It’s just a chair that we paid fifteen dollars for at a flea market back in 1991. We were coming home from a weekend trip and stumbled across a Sunday afternoon flea market somewhere outside of Elmira–it’s been too many years for me to remember exactly where it was. We had no babies at the time but hoped that one day we would become parents, so maybe the rocker was like a beacon of hope. Or maybe just a piece of furniture. I don’t know, and I don’t really care what our motive was at the time. All I know is that one rocking chair has moved with us four times in the past twenty-four years and it’s a permanent fixture in our home.
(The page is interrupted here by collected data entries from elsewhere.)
Computed values

We ran Boltzmann equation in r2SCAN, with K's mass set to 156 on KZn₄Sb₃O₁₂ (R3) (temperature: 300, mass of: K, mass: 156.0) and found that its share of κ_lat due to interband phonon tunnelling at 300 K (r2SCAN, Boltzmann equation, mass substitution on one element) is 7.84 %, its Γ_4ph/Γ_total of heat-carrying phonons at 300 K (r2SCAN, BTE, mass of one element changed) is 7.9 %, its phonon MFP at 50% κ_L accumulation at 300 K from the r2SCAN BTE with the atomic mass of one element modified is 44.1 nm, its κ_ph,a (300 K, r2SCAN BTE, modified mass for one atomic species) is 3.20 W/(m K), its phonon thermal conductivity along the b axis at T = 300 K from r²SCAN Boltzmann transport calculations with the mass of one atomic species modified is 3.20 W/(m K) and its lattice thermal conductivity along the c axis at 300 K (BTE, r2SCAN, one element's mass modified) is 3.46 W/(m K).

When chalcopyrite MgSnAs₂ (temperature: 300, mass of: As, mass: 121.8) is calculated with Boltzmann equation in r2SCAN+rVV10, with As's mass set to 121.8, the share of κ_lat due to interband phonon tunnelling at 300 K (r2SCAN, Boltzmann equation, mass substitution on one element) is 0.80 %, the Γ_4ph/Γ_total of heat-carrying phonons at 300 K (r2SCAN, BTE, mass of one element changed) is 13.1 %, the phonon MFP at 50% κ_L accumulation at 300 K from the r2SCAN BTE with the atomic mass of one element modified is 378.6 nm, the κ_ph,a (300 K, r2SCAN BTE, modified mass for one atomic species) is 13.34 W/(m K), the phonon thermal conductivity along the b axis at T = 300 K from r²SCAN Boltzmann transport calculations with the mass of one atomic species modified is 13.34 W/(m K) and the lattice thermal conductivity along the c axis at 300 K (BTE, r2SCAN, one element's mass modified) is 14.35 W/(m K).

When CuGa₂AsTe₂ (I4̄m2) (temperature: 300, mass of: Te, mass: 70.0) is calculated with Boltzmann equation in r2SCAN, with Te's mass set to 70, the share of κ_lat due to interband phonon tunnelling at 300 K (r2SCAN, Boltzmann equation, mass substitution on one element) is 0.98 %, the Γ_4ph/Γ_total of heat-carrying phonons at 300 K (r2SCAN, BTE, mass of one element changed) is 10.6 %, the phonon MFP at 50% κ_L accumulation at 300 K from the r2SCAN BTE with the atomic mass of one element modified is 212.2 nm, the κ_ph,a (300 K, r2SCAN BTE, modified mass for one atomic species) is 14.79 W/(m K), the phonon thermal conductivity along the b axis at T = 300 K from r²SCAN Boltzmann transport calculations with the mass of one atomic species modified is 14.79 W/(m K) and the lattice thermal conductivity along the c axis at 300 K (BTE, r2SCAN, one element's mass modified) is 10.04 W/(m K).

When MgIn₁₀O₁₆ (R3m) (temperature: 300, mass of: In, mass: 27.0) is calculated with Boltzmann equation in r2SCAN, with In's mass set to 27, the share of κ_lat due to interband phonon tunnelling at 300 K (r2SCAN, Boltzmann equation, mass substitution on one element) is 9.27 %, the Γ_4ph/Γ_total of heat-carrying phonons at 300 K (r2SCAN, BTE, mass of one element changed) is 5.2 %, the phonon MFP at 50% κ_L accumulation at 300 K from the r2SCAN BTE with the atomic mass of one element modified is 53.7 nm, the κ_ph,a (300 K, r2SCAN BTE, modified mass for one atomic species) is 10.79 W/(m K), the phonon thermal conductivity along the b axis at T = 300 K from r²SCAN Boltzmann transport calculations with the mass of one atomic species modified is 10.79 W/(m K) and the lattice thermal conductivity along the c axis at 300 K (BTE, r2SCAN, one element's mass modified) is 8.17 W/(m K).

When CsMgScS3 (Cmcm) (temperature: 300, mass of: Cs, mass: 23.0) is calculated with Boltzmann equation in r2SCAN, with Cs's mass set to 23, the share of κ_lat due to interband phonon tunnelling at 300 K (r2SCAN, Boltzmann equation, mass substitution on one element) is 6.94 %, the Γ_4ph/Γ_total of heat-carrying phonons at 300 K (r2SCAN, BTE, mass of one element changed) is 13.5 %, the phonon MFP at 50% κ_L accumulation at 300 K from the r2SCAN BTE with the atomic mass of one element modified is 12.9 nm, the κ_ph,a (300 K, r2SCAN BTE, modified mass for one atomic species) is 4.20 W/(m K), the phonon thermal conductivity along the b axis at T = 300 K from r²SCAN Boltzmann transport calculations with the mass of one atomic species modified is 0.89 W/(m K) and the lattice thermal conductivity along the c axis at 300 K (BTE, r2SCAN, one element's mass modified) is 3.35 W/(m K).

We ran Boltzmann equation in r2SCAN, with Sn's mass set to 72.6 on ZnSnAsP (I2₁2₁2₁) (temperature: 300, mass of: Sn, mass: 72.6) and found that its share of κ_lat due to interband phonon tunnelling at 300 K (r2SCAN, Boltzmann equation, mass substitution on one element) is 0.56 %, its Γ_4ph/Γ_total of heat-carrying phonons at 300 K (r2SCAN, BTE, mass of one element changed) is 9.4 %, its phonon MFP at 50% κ_L accumulation at 300 K from the r2SCAN BTE with the atomic mass of one element modified is 278.5 nm, its κ_ph,a (300 K, r2SCAN BTE, modified mass for one atomic species) is 19.82 W/(m K), its phonon thermal conductivity along the b axis at T = 300 K from r²SCAN Boltzmann transport calculations with the mass of one atomic species modified is 21.19 W/(m K) and its lattice thermal conductivity along the c axis at 300 K (BTE, r2SCAN, one element's mass modified) is 18.29 W/(m K).

We ran Boltzmann equation in r2SCAN, with Cd's mass set to 200.6 on Cd₂SnSiP₄ (I4̄) (temperature: 300, mass of: Cd, mass: 200.6) and found that its share of κ_lat due to interband phonon tunnelling at 300 K (r2SCAN, Boltzmann equation, mass substitution on one element) is 0.40 %, its Γ_4ph/Γ_total of heat-carrying phonons at 300 K (r2SCAN, BTE, mass of one element changed) is 12.5 %, its phonon MFP at 50% κ_L accumulation at 300 K from the r2SCAN BTE with the atomic mass of one element modified is 444.6 nm, its κ_ph,a (300 K, r2SCAN BTE, modified mass for one atomic species) is 9.82 W/(m K), its phonon thermal conductivity along the b axis at T = 300 K from r²SCAN Boltzmann transport calculations with the mass of one atomic species modified is 9.82 W/(m K) and its lattice thermal conductivity along the c axis at 300 K (BTE, r2SCAN, one element's mass modified) is 8.49 W/(m K).

When chalcopyrite zinc tin phosphide (I4̄2d) (temperature: 300, mass of: Zn, mass: 112.4) is calculated with Boltzmann equation in r2SCAN+rVV10, with Zn's mass set to 112.4, the share of κ_lat due to interband phonon tunnelling at 300 K (r2SCAN, Boltzmann equation, mass substitution on one element) is 0.72 %, the Γ_4ph/Γ_total of heat-carrying phonons at 300 K (r2SCAN, BTE, mass of one element changed) is 12.9 %, the phonon MFP at 50% κ_L accumulation at 300 K from the r2SCAN BTE with the atomic mass of one element modified is 327.6 nm, the κ_ph,a (300 K, r2SCAN BTE, modified mass for one atomic species) is 30.83 W/(m K), the phonon thermal conductivity along the b axis at T = 300 K from r²SCAN Boltzmann transport calculations with the mass of one atomic species modified is 30.83 W/(m K) and the lattice thermal conductivity along the c axis at 300 K (BTE, r2SCAN, one element's mass modified) is 32.35 W/(m K).

When Cu₂Al₂TeSe₃ (C2) (temperature: 300, mass of: Al, mass: 69.0) is calculated with Boltzmann equation in r2SCAN+rVV10, with Al's mass set to 69, the share of κ_lat due to interband phonon tunnelling at 300 K (r2SCAN, Boltzmann equation, mass substitution on one element) is 1.37 %, the Γ_4ph/Γ_total of heat-carrying phonons at 300 K (r2SCAN, BTE, mass of one element changed) is 14.7 %, the phonon MFP at 50% κ_L accumulation at 300 K from the r2SCAN BTE with the atomic mass of one element modified is 198.9 nm, the κ_ph,a (300 K, r2SCAN BTE, modified mass for one atomic species) is 7.35 W/(m K), the phonon thermal conductivity along the b axis at T = 300 K from r²SCAN Boltzmann transport calculations with the mass of one atomic species modified is 6.50 W/(m K) and the lattice thermal conductivity along the c axis at 300 K (BTE, r2SCAN, one element's mass modified) is 6.97 W/(m K).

So, why am I rambling on about a fifteen-dollar rocker? Here’s the thing. We’ve celebrated Epiphany and now the Feast of the Baptism of the Lord (in the United States, it’s observed on Monday, January 7 this year), so the Christmas season is winding down and we’re returning to Ordinary Time. We don’t really know what the New Year brings but there’s still a glimmer of Christmas hope in our hearts. Not unlike the Magi, we move forward into unknown territory, not entirely sure what lies ahead, but open to discovery and beauty and all that is good. When we bought the rocking chair, we were only two years into our marriage and had no idea what parenting would even look like. We didn’t know, but we moved forward anyway, willing to open ourselves up to a new kind of love.
Our three “babies” are grown and as our youngest prepares to leave the family nest this fall for college, I often find the phrase, “What’s next?” creeping into daily prayer. I have no idea what this next chapter of our lives will bring, but I want to remain open to whatever the LORD has in store for me and my husband and our family. It’s been an incredible journey so far! I leave you with a few words from Jeremiah 17: 7-8 to ponder this week:
But blessed are those who trust in the LORD
and have made the LORD their hope and confidence.
They are like trees planted along a riverbank,
with roots that reach deep into the water.
Such trees are not bothered by the heat
or worried by long months of drought.
Their leaves stay green.
and they never stop producing fruit.